2020-06-29

Blues and the origins of Rock (1)


This is a huge field so don’t take this as any attempt to be definitive.  Here are some clips that capture a few special and historically important performers.  A lot more Blues and Rock to come!

 

Rock was invented by a woman

Sister Rosetta Tharpe started as a Gospel singer.  She added blues tropes, a distorted electric guitar, and foot-stomping beats, creating something that would become rock and roll.  Throughout her career, she continued to perform Gospel music, mixed in with this new thing she was inventing.  She had both white and black fanbases, but could only perform for one or the other at a time because most venues were segregated.  Rock came to be dominated by white boys, so we’ve largely forgotten its origins in Black music. Even less well known is that its first practitioner was a woman.  Here is “Didn’t it Rain?”

https://www.youtube.com/watch?v=Y9a49oFalZE



Who invented the rock guitar solo?

Here is some of the earliest footage of what we would call the modern electric guitar solo. Complete with the swagger.  From Chuck Berry to the Stones and Led Zeppelin, they all owe a big thank you to Sister Rosetta Tharpe.  If you have never seen her, brace yourself.

https://www.youtube.com/watch?v=Qj3fpujjFis

 

 

Gloomy Sunday

This was actually a Hungarian song that was not written in a Blues style, but somehow Billie Holiday turned it into a definitive Blues song.  Some radio stations (including the BBC) refused to play the original because it had supposedly triggered waves of suicides. I’ve listened to it, and it's got nothing on Holiday's version. (See the text in the youtube clip if you want a more complete history.)  Holiday's life and death were almost unthinkably tragic. It's amazing she was able to give us what she did.

https://www.youtube.com/watch?v=50E3tL1YMeU

 

 

B.B. King and some friends

Where does one even start, regarding this clip?  People love to debate levels of greatness, and we all have our picks for best this or biggest that, but among the musicians who invented rock, it’s safe to say BB King was The King.  Who else could bring together a bunch of sidemen like this?  Buddy Guy, Albert Collins, Eric Clapton and Jeff Beck?  Are you kidding?  Crazy.


Another from B.B. King and friends: Buddy Guy, Eric Clapton and Jimmy Vaughan.  Born at roughly 10-year intervals, they represent four generations in the evolution of the blues into rock.  In fact, almost all of today’s popular music genres, from rock to soul, funk to surf-music, trance to hip-hop—owe a significant debt to the Blues.  Foundational rock musicians, including Hendrix, Clapton, Beck, Jimmy Page and many others, considered themselves bluesmen first.  Nerd note: Vaughan is the older brother of the late Stevie Ray Vaughan, and you hear some of the same heavy note striking that was a signature part of SRV’s sound.

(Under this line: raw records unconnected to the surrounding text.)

Cr 0.755 0.458 0.240
Cr 0.253 0.453 0.243
Cr 0.743 0.995 0.999
Cr 0.250 0.002 0.000
Cr 0.745 0.545 0.757
Cr 0.239 0.543 0.759
Cr 0.757 0.994 0.506
In 0.496 0.622 0.425
In 0.501 0.092 0.341
In 0.498 0.855 0.183
In 0.493 0.390 0.077
In 0.996 0.197 0.679
In 0.499 0.610 0.921
In 0.496 0.149 0.816
In 0.491 0.903 0.661
O 0.254 0.969 0.261
O 0.748 0.505 0.498
O 0.222 0.332 0.152
O 0.768 0.893 0.101
O 0.749 0.163 0.424
O 0.235 0.590 0.339
O 0.757 0.584 0.340
O 0.254 0.166 0.428
O 0.000 0.313 0.281
O 0.004 0.869 0.450
O 0.229 0.890 0.101
O 0.749 0.317 0.156
O 0.991 0.148 0.032
O 0.992 0.613 0.207
O 0.501 0.588 0.185
O 0.486 0.139 0.031
O 0.742 0.969 0.260
O 0.247 0.501 0.997
O 0.493 0.337 0.285
O 0.498 0.887 0.437
O 0.247 0.038 0.737
O 0.746 0.499 0.001
O 0.230 0.406 0.660
O 0.743 0.826 0.576
O 0.763 0.108 0.897
O 0.247 0.688 0.841
O 0.762 0.677 0.844
O 0.227 0.105 0.897
O 0.999 0.392 0.796
O 0.002 0.849 0.967
O 0.244 0.829 0.580
O 0.764 0.402 0.661
O 0.990 0.122 0.555
O 0.994 0.685 0.718
O 0.499 0.652 0.710
O 0.496 0.094 0.564
O 0.741 0.035 0.736
O 0.246 0.501 0.497
O 0.494 0.414 0.815
O 0.506 0.859 0.969
Er has 5 to 8 O at 2.12–2.54 Å; Cr has 6 O at 1.77–2.07 Å; In has 5 or 6 O at 2.06–2.47 Å.
Volume 11.96 Å³/atom. Energy +7.6 meV/atom.

S19, with 64 atoms in the cell that was calculated:
P-1; a 5.849, b 7.789, c 16.835, α 89.9, β 89.9, γ 89.7
Er 2i 0.504 0.408 0.659
Er 2i 0.002 0.882 0.414
Er 2i 0.000 0.407 0.827
Er 2i 0.001 0.832 0.929
Cr 2i 0.237 0.503 0.503
Cr 2i 0.248 0.046 0.759
Cr 2i 0.754 0.046 0.759
Cr 2i 0.254 0.496 0.999
In 2i 0.500 0.875 0.575
In 2i 0.500 0.654 0.817
In 2i 0.001 0.703 0.678
In 2i 0.501 0.888 0.078
O 2i 0.749 0.673 0.428
O 2i 0.753 0.189 0.842
O 2i 0.242 0.668 0.424
O 2i 0.241 0.186 0.843
O 2i 0.765 0.907 0.660
O 2i 0.236 0.906 0.660
O 2i 0.000 0.187 0.717
O 2i 0.006 0.621 0.556
O 2i 0.499 0.149 0.710
O 2i 0.499 0.609 0.562
O 2i 0.249 0.545 0.740
O 2i 0.256 0.000 0.500
O 2i 0.501 0.918 0.818
O 2i 0.000 0.897 0.796
O 2i 0.753 0.546 0.739
O 2i 0.768 0.609 0.898
O 2i 0.233 0.611 0.899
O 2i 0.005 0.648 0.033
O 2i 0.510 0.640 0.031
O 2i 0.250 0.999 0.000
Er has 6 to 8 O at 2.12–2.52 Å; Cr has 6 O at 1.78–2.08 Å; In has 5 or 6 O at 2.06–2.50 Å.
Volume 11.98 Å³/atom. Energy +7.7 meV/atom.

S92, with 64 atoms in the cell that was calculated:
P1; a 5.790, b 7.774, c 17.002, α 87.4, β 89.9, γ 89.9
Er 0.946 0.458 0.944
Er 0.947 0.074 0.550
Er 0.444 0.719 0.961
Er 0.943 0.758 0.790
Er 0.446 0.588 0.291
Er 0.947 0.506 0.450
Er 0.944 0.060 0.038
Er 0.944 0.850 0.310
Cr 0.690 0.108 0.872
Cr 0.700 0.709 0.618
Cr 0.190 0.110 0.871
Cr 0.192 0.709 0.618
Cr 0.686 0.179 0.379
Cr 0.702 0.645 0.129
Cr 0.198 0.186 0.375
Cr 0.191 0.659 0.128
In 0.446 0.062 0.710
In 0.444 0.513 0.796
In 0.444 0.321 0.560
In 0.945 0.346 0.705
In 0.447 0.997 0.193
In 0.442 0.315 0.055
In 0.446 0.784 0.456
In 0.942 0.249 0.210
O 0.185 0.234 0.967
O 0.195 0.860 0.537
O 0.702 0.238 0.967
O 0.699 0.859 0.536
O 0.187 0.979 0.789
O 0.177 0.554 0.715
O 0.706 0.983 0.788
O 0.712 0.554 0.715
O 0.945 0.843 0.660
O 0.944 0.267 0.832
O 0.446 0.808 0.669
O 0.442 0.246 0.816
O 0.694 0.203 0.639
O 0.690 0.621 0.873
O 0.444 0.988 0.919
O 0.446 0.585 0.561
O 0.947 0.564 0.580
O 0.941 0.964 0.917
O 0.198 0.622 0.873
O 0.196 0.203 0.640
O 0.178 0.278 0.480
O 0.450 0.807 0.090
O 0.712 0.282 0.478
O 0.682 0.544 0.033
O 0.182 0.082 0.279
O 0.935 0.509 0.170
O 0.707 0.086 0.278
O 0.680 0.772 0.223
O 0.957 0.791 0.089
O 0.939 0.339 0.340
O 0.211 0.767 0.224
O 0.432 0.330 0.346
O 0.690 0.159 0.124
O 0.697 0.673 0.383
O 0.454 0.037 0.407
O 0.441 0.501 0.167
O 0.211 0.538 0.033
O 0.949 0.033 0.412
O 0.195 0.675 0.383
O 0.198 0.158 0.126
Er has 6 to 8 O at 2.18–2.54 Å; Cr has 6 O at 1.76–2.03 Å; In has 5 to 7 O at 2.05–2.44 Å.
Volume 11.95 Å³/atom. Energy +13.5 meV/atom.
By those neighbours, the Er polyhedra share corners and edges with one another and form sheets; the Cr polyhedra share edges with one another and form chains; the In polyhedra share corners and edges with one another and form chains. All the bonds between cations and anions together form a three-dimensional network.

S92, at +13.5 meV/atom, seen along a (left) and along b (right), with its conventional cell outlined. Polyhedra are drawn round Er, Cr and In.

S102, with 64 atoms in the cell that was calculated:
P1; a 5.790, b 7.782, c 17.041, α 93.8, β 90.1, γ 90.2
Er 0.997 0.405 0.086
Er 0.999 0.818 0.184
Er 0.005 0.614 0.415
Er 0.999 0.162 0.323
Er 0.995 0.384 0.585
Er 0.996 0.837 0.677
Er 0.000 0.593 0.914
Er 0.000 0.180 0.816
Cr 0.759 0.999 0.497
Cr 0.256 0.476 0.246
Cr 0.740 0.489 0.249
Cr 0.244 0.005 0.002
Cr 0.753 0.994 0.998
Cr 0.256 0.522 0.753
Cr 0.741 0.509 0.751
Cr 0.240 0.000 0.503
In 0.500 0.363 0.428
In 0.494 0.886 0.336
In 0.499 0.070 0.167
In 0.499 0.666 0.066
In 0.499 0.333 0.934
In 0.497 0.929 0.833
In 0.504 0.112 0.664
In 0.498 0.635 0.571
O 0.741 0.992 0.258
O 0.252 0.498 0.500
O 0.758 0.585 0.152
O 0.269 0.893 0.095
O 0.240 0.834 0.415
O 0.766 0.384 0.346
O 0.232 0.389 0.346
O 0.743 0.826 0.422
O 0.002 0.637 0.283
O 0.990 0.127 0.453
O 0.009 0.141 0.037
O 0.237 0.589 0.153
O 0.988 0.858 0.963
O 0.991 0.326 0.212
O 0.486 0.331 0.211
O 0.729 0.897 0.097
O 0.253 0.995 0.255
O 0.745 0.500 0.000
O 0.508 0.627 0.284
O 0.498 0.101 0.439
O 0.743 0.003 0.745
O 0.254 0.499 0.000
O 0.765 0.614 0.653
O 0.257 0.173 0.578
O 0.268 0.100 0.903
O 0.760 0.414 0.847
O 0.239 0.409 0.847
O 0.496 0.843 0.959
O 0.994 0.672 0.788
O 0.728 0.107 0.904
O 0.761 0.163 0.585
O 0.231 0.610 0.653
O 0.010 0.871 0.547
O 0.002 0.362 0.717
O 0.507 0.371 0.716
O 0.501 0.897 0.561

https://www.youtube.com/watch?v=F4OXrmxDp44

 

More from B.B. King and friends. This time it’s Clapton, Robert Cray and Jimmy Vaughan, wrapping up Crossroads 2010. I particularly love the contrast in their guitar styles: B.B. with his uniquely pure, fat, ringing notes; Clapton’s light, nimble touch; Cray’s haunting, plaintive tone; and Vaughan’s emphatic striking. Cray, like Buddy Guy and Jeff Beck, is often called “a guitarist’s guitarist” by other musicians. He could have had even more commercial success but always chose to explore new ideas.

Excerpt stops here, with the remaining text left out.